According to Steven Green, assistant director with Facilities Operations, the department’s spending budget was reduced from $1.36 million in the 2007-2008 academic year to $1.304 million last academic year.

Mike Lang, campus landscape manager, said he had limited the use of the water truck and stopped mowing in some areas to compensate for the budget cuts.

Future

Livingood and other developers expect to consult the Campus Heritage Plan in the future before making any drastic changes to campus.

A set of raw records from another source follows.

{"formula": "gaseous TaS2⁻", "case": "singlet, anion of: tantalum disulfide", "xc": "r2SCAN-D4//ωB97X-D3(BJ)", "ΔE_elec(triplet − singlet) [eV]": 0.10}
{"formula": "gas-phase ion-pair formation e⁻ + GeH2Ph → GeHPh⁺ + H⁻ + e⁻", "xc": "PBE0-D3(BJ)//ωB97X-D3(BJ)", "remark": "not checked against measurements", "thermochemical threshold E_th(0 K) [eV]": 9.60}
{"formula": "O atom loss from gas-phase CrOBr3⁻ to give CrBr3⁻", "xc": "ωB97M-V//ωB97X-D3(BJ)", "remark": "not checked against measurements; unsure, as CCSD(T) disagrees", "dissociation energy at 0 K [eV]": 4.22}
{"formula": "BCl3/r-SnO2(110) (clean)", "case": "adsorbed as the whole molecule, 0.78 per square nanometre", "xc": "rev-vdW-DF2//r2SCAN+rVV10", "remark": "not checked against measurements; depends on the slab's thickness; at best metastable, as a reacted form is lower in r2SCAN+rVV10", "adsorption energy (negative if bound) [eV]": -0.79}
{"formula": "gas-phase dissociative electron attachment e⁻ + Si(CH2tBu)Cl3 → Si(CH2tBu)Cl2 + Cl⁻", "xc": "r2SCAN-D4//ωB97X-D3(BJ)", "remark": "not checked against measurements", "thermochemical threshold E_th(0 K) [eV]": 1.04}
{"formula": "fluorinated α-Al2O3(0001), with 15.3 bridging F per nm², after adsorbing 1.5 HF per nm²", "case": "removal of one surface atom as AlF3(g), 1.37 nm² cell", "xc": "rev-vdW-DF2//r2SCAN+rVV10", "remark": "not checked against measurements; a rebuilt layer, which a real surface needn't reach; an upper bound", "E_rem, lowest value among the sites found, any ligands sourced from the surface [eV]": 2.69}
{"formula": "clean Si(001)-(2×1) surface with rebonded SB step edges", "case": "reaction H2O(g) → OH* + H* (dissociative adsorption) at the two atoms of the upper terrace's last dimer (bare Si and bare Si), surface cell area 4.73 nm²", "xc": "RPBE//r2SCAN+rVV10", "remark": "not checked against measurements; the steps were kept buckled, though a level form with spins is lower in some methods", "pre-reaction adsorption energy, negative when bound [eV]": -0.48, "reaction energy relative to the separated reactants [eV]": -2.06}
{"formula": "(Ca, Zr)-codoped w-GaN with Ca on 4.17% and Zr on 4.17% of cation sites", "case": "zero stress, one Ga44Ca2Zr2N48 special quasirandom structure (SQS)", "xc": "HSE06", "remark": "not checked against measurements", "longitudinal wave velocity along the c axis at constant electric displacement [km s⁻¹]": 7.71}
{"formula": "gaseous CrO2HEt", "case": "name: ethylhydridodioxochromium", "xc": "CCSD(T)//ωB97X-D3(BJ)", "remark": "not checked against measurements", "vertical ionization potential [eV]": 10.51, "AEA (anion rearranges) [eV]": 2.35}
{"formula": "an isolated pair of neutral In and Os atoms", "case": "lowest electronic state found, spin-unrestricted", "xc": "scalar-relativistic r2SCAN", "excess of α over β electrons at an interatomic distance of 0.4 Å": 3, "excess of α over β electrons at an interatomic distance of 0.5 Å": 3, "excess of α over β electrons at an interatomic distance of 0.6 Å": 1, "excess of α over β electrons at an interatomic distance of 0.7 Å": 1, "excess of α over β electrons at an interatomic distance of 0.8 Å": 1, "excess of α over β electrons at an interatomic distance of 0.9 Å": 1}
{"formula": "the reaction IrH(PF3)3* → IrH(PF3)2* + PF3* on Al/Ir-terminated IrAl(110)", "xc": "rev-vdW-DF2", "remark": "this method missed its lab check; the barrier may be too low, as DFT didn't follow the whole path", "E_a from the adsorbed reactant [eV]": 0.82}
{"formula": "gas-phase abstraction reaction of H atoms with CoCl2 to give CoCl and HCl", "xc": "CCSD(T)//ωB97X-D3(BJ)", "remark": "the same calculation in ωB97M-V missed its lab check on transition metals' reaction enthalpies; a large T1 diagnostic", "enthalpy of reaction at 298 K [kJ/mol]": -13.6}
{"formula": "CHNH2* → NH2* + CH* on Co(0001)", "xc": "r2SCAN+rVV10//rev-vdW-DF2", "remark": "the same calculation in rev-vdW-DF2 missed its lab check", "E_a from the adsorbed reactant [eV]": 1.02}
{"formula": "amorphous In-Ga-Zn oxide (In:Ga:Zn = 1:1:2)", "case": "In atom (bonded to 4 O and 1 H; to 4 O without the defect; 1.90 Å from the defect) at interstitial H (charge -1; as H on metal; nearest metals Zn at 1.7 Å, In at 1.9 Å, Ga at 2.9 Å, Zn at 3.4 Å and Zn at 3.5 Å)", "xc": "r²SCAN", "remark": "such values missed their lab check, which had only other elements; a learned potential made the glass; usually not the lowest form at this charge", "C_Q (e²qQ/h) of ¹¹⁵In [MHz]": 257, "EFG asymmetry parameter η": 0.35}
{"formula": "interstitial F at the coincidence interface of Al-terminated θ-CuAl2(001) with two sheets of graphene", "case": "interfacial area of 1.08 nm² per solute, 3:20 surface-cell matching, rotated 15°, strains of 3.5% and -0.4% applied to the graphene", "xc": "r2SCAN+rVV10", "remark": "the same calculation in r2SCAN missed its lab check; an idealized interface, with no sites tried inside the graphene", "Rice-Wang strengthening potency per solute atom for solute remaining on graphene after fracture (negative for an embrittler) [eV]": 3.63, "change in the work of separation per area (solute on the graphene fracture surface) [J/m²]": 0.54}
{"formula": "orthorhombic copper monoselenide", "case": "r2SCAN-relaxed structure, a < b < c", "xc": "r²SCAN", "specific Sharvin conductance, (001) plane [×10¹⁵ S/m²]": 0.129, "specific Sharvin conductance, (100) plane [×10¹⁵ S/m²]": 0.398, "specific Sharvin conductance, (010) plane [×10¹⁵ S/m²]": 0.368, "specific Sharvin conductance, (110) plane [×10¹⁵ S/m²]": 0.383, "specific Sharvin conductance, (101) plane [×10¹⁵ S/m²]": 0.390, "specific Sharvin conductance, (011) plane [×10¹⁵ S/m²]": 0.343}
{"formula": "adsorbed CH3N(CH2)NH2 on Mo(110)", "xc": "RPBE//rev-vdW-DF2", "remark": "the same calculation in rev-vdW-DF2 missed its lab check", "formation energy (gas-phase references: CH4, NH3, H2) [eV]": 3.32}
{"formula": "amorphous InGaZnO4 (cooled at 270 K/ps)", "case": "O atom (neighbours Ga at 1.83 Å (which has 5 O), Zn at 1.90 Å (4 O), Zn at 1.94 Å (4 O); 3.6 Å from the defect) at an O vacancy holding one H (charge +1; as H on metal; the missing O was bonded to 2 In and 2 Ga; nearest metals Ga at 1.9 Å, In at 2.2 Å, Ga at 2.6 Å, In at 2.8 Å and In at 3.5 Å)", "xc": "r²SCAN", "remark": "not checked against measurements; a learned potential made the glass; without the cell's charged background, about 0.2 eV higher per unit of positive charge; with the core hole its sign may differ", "initial-state contribution to the O 1s binding energy shift from the average over O atoms in the defect-free film [eV]": -0.80, "initial-state contribution to the O 1s binding energy shift, referenced to the same atom with no defect present [eV]": -0.75}
{"formula": "monoclinic hafnia", "case": "C_{O}-H_{i}, 3-fold Hf-coordinated O site, mean distance 2.08 Å, total magnetic moment 1 μB for q = +2 and 0 μB for q = +1", "xc": "DD-r2SCAN", "remark": "it has rearranged away from the named sites; one charge is never the lowest (negative U); the host also self-traps holes; such values missed their lab check", "spectral width of the emission at T = 0 K (h⁺ capture, initial q = +1) [eV]": 0.56}
{"formula": "gas-phase reaction SiMeCl3 + H2O → SiMeCl2(OH) + HCl", "xc": "transition-state theory on r2SCAN-D4//PBE0-D3(BJ)", "remark": "not checked against measurements; the barrier from the reactants' complex may be much higher", "lg(k′/s⁻¹) at 200 °C and 100 Pa coreactant partial pressure, pseudo-first-order": -5.2, "lg(k′/s⁻¹) at 300 °C and 100 Pa coreactant partial pressure, pseudo-first-order": -3.9, "lg(k′/s⁻¹) at 400 °C and 100 Pa coreactant partial pressure, pseudo-first-order": -2.9}
{"formula": "aluminum-doped Hf0.5Zr0.5O2 in the polar Pca2_1 phase, Al on 6.25% of cation sites with compensating V_O on 1.56% of O sites", "case": "single-domain (001) epitaxial film at -1% in-plane biaxial strain, single Hf15Zr15Al2O63 SQS, 1 ∥ long axis, 3 ∥ polarization defined relative to the fluorite phase", "xc": "LDA", "remark": "not checked against measurements", "stress-form piezoelectric constant (e33) [C/m²]": -0.91, "stress-form piezoelectric constant (e31) [C/m²]": -0.54, "stress-form piezoelectric constant (e32) [C/m²]": -1.31, "stress-form piezoelectric constant (e15) [C/m²]": -0.01, "stress-form piezoelectric constant (e24) [C/m²]": 1.03}
{"formula": "SiC (silicon carbide)", "sg": "P63mc, No. 186", "case": "Al on C's site at the single Shockley stacking fault (3,1) on (0001), charge state -1 in 4H, measured from its bulk cubic site on whichever side of the polar fault is lower in energy, Zhdanov numbers listed towards the Si-terminated face", "xc": "HSE06 on r2SCAN geometries (VASP)", "remark": "not checked against measurements; uncertain by about 0.005 eV from the potential step across the fault", "site energy at 0.9 Å from the fault center toward the cation face (cubic stacking) [eV]": -0.099, "site energy E_site in cubic (ABC) stacking at a distance of 1.6 Å from the central plane of the fault in the anion-face direction [eV]": 0.005}
{"formula": "the reaction CH3CH2I* → CH3CHI* + H* on Ru(0001)", "xc": "rev-vdW-DF2", "remark": "not checked against measurements", "energy of reaction with all species adsorbed separately [eV]": 1.46}
{"formula": "β-silicon nitride", "case": "Ca_{Si}, -2 charge state, 1 × 10²⁰ defects per cm³, excluding scattering by free carriers, isotropic average", "xc": "r2SCAN + T-matrix and Boltzmann transport", "remark": "this method missed its lab check on dopants that give free carriers; this method makes the pure crystal's conductivity far too high", "lattice thermal conductivity κ_L at room temperature in the mass-only approximation for defect scattering [W/(m K)]": 188}
{"formula": "HCl-modified hydroxylated α-quartz SiO2(0001), starting from 9.7 geminal silanols per nm² and adsorbing 5.6 HCl per nm²", "case": "surface unit cell of 1.44 nm²", "xc": "r2SCAN+rVV10", "remark": "from a provisional projection", "mean ICOHP per Cl-H bond, added Cl with 1 H neighbors [eV]": -7.12, "ICOBI-derived mean bond order of Cl–H bonds formed by added Cl having 1 H in the first coordination shell": 0.79}
{"formula": "gaseous Ge(OH)(Me-amd)⁺", "case": "doublet, cation of: (N,N'-dimethylacetamidinato)(hydroxo)germanium", "xc": "ωB97X-D3(BJ)", "distance between the germanium and oxygen atoms [Å]": 1.745, "shortest Ge–N bond length (central atom to ligand) [Å]": 1.908, "maximum centre-to-ligand Ge–N distance [Å]": 1.915, "∠N–Ge–N [°]": 69, "minimum N-Ge-O angle [°]": 111, "θ_max(N–Ge–O) [°]": 112}
{"formula": "gaseous TaMeCl2", "case": "name: dichloro(methyl)tantalum", "xc": "PBE0-D3(BJ)//ωB97X-D3(BJ)", "remark": "the singlet is spin-contaminated, so the true gap may differ much; a ground state's spin is unsure", "relative electronic energy of the singlet (triplet = 0) [eV]": 0.09}
{"formula": "insertion SiBr4(g) + SiCl2(g) → SiBr3SiBrCl2(g)", "xc": "r2SCAN-D4//ωB97X-D3(BJ)", "remark": "the same calculation in ωB97M-V missed its lab check on activation energies", "enthalpy of the singlet transition state relative to the separated reactants at 298 K [kJ/mol]": 23.0}
{"formula": "wurtzite gallium(III) nitride", "sg": "P63mc, No. 186", "case": "Mo_{i}", "xc": "HSE06", "remark": "a lower state may be missing; this method missed its lab check on levels", "free-to-bound emission linewidth at room temperature (electron capture in charge state +3) [eV]": 0.51}
{"formula": "N on Si's site in free-standing monolayer MoSi2N4", "xc": "r2SCAN+rVV10", "remark": "an unsure charge correction; such values missed their lab check", "(-/2-) defect level above the top of the valence band [eV]": 1.96, "(-/2-) defect level below the bottom of the conduction band [eV]": -0.06, "absolute (-1/-2) transition level (vacuum level = 0) [eV]": -3.51}
{"formula": "gas-phase dissociation triaz⁺ → (CH3)2CHNNN + iPr⁺", "case": "parent molecule: the neutral radical of the 1,3-diisopropyltriazenido ligand", "xc": "ωB97M-V//ωB97X-D3(BJ)", "remark": "not checked against measurements", "dissociation energy at 0 K [eV]": 1.35}
{"formula": "unpassivated clean InN(11-20) surface", "case": "reaction Sc (adatom) + In (top layer) → Sc (top layer) + In (adatom) (an adatom's exchange into the top layer), surface cell area 1.40 nm²", "xc": "transition-state theory on r2SCAN+rVV10", "remark": "not checked against measurements", "log10 k (s⁻¹) for barrier crossing starting from an intermediate, 400 °C": 12.2, "log10 k (s⁻¹) for barrier crossing starting from an intermediate, 550 °C": 12.3, "log10 k (s⁻¹) for barrier crossing starting from an intermediate, 700 °C": 12.3}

Among many other things, the plan identifies significant green space on campus and proposes treatment plans to preserve and restore the areas. Included in the report are Marvin Grove, Potter Lake, Jayhawk Boulevard and Prairie Acre ­­— all areas that could potentially be eligible for the National Register of Historic Places.

Livingood said she hoped to get areas on the registry because development on the land would have to go through a lengthy process before approval.

And several people agree — without the trees of Marvin Grove or the tranquility of Potter Lake, campus would seem like a different place.

“When you’ve got that kind of institutional memory with all of your alumni, that’s something you’d like to preserve, something you’d like to keep,” Livingood said. “It’s very much a part of KU and a very important part of KU.”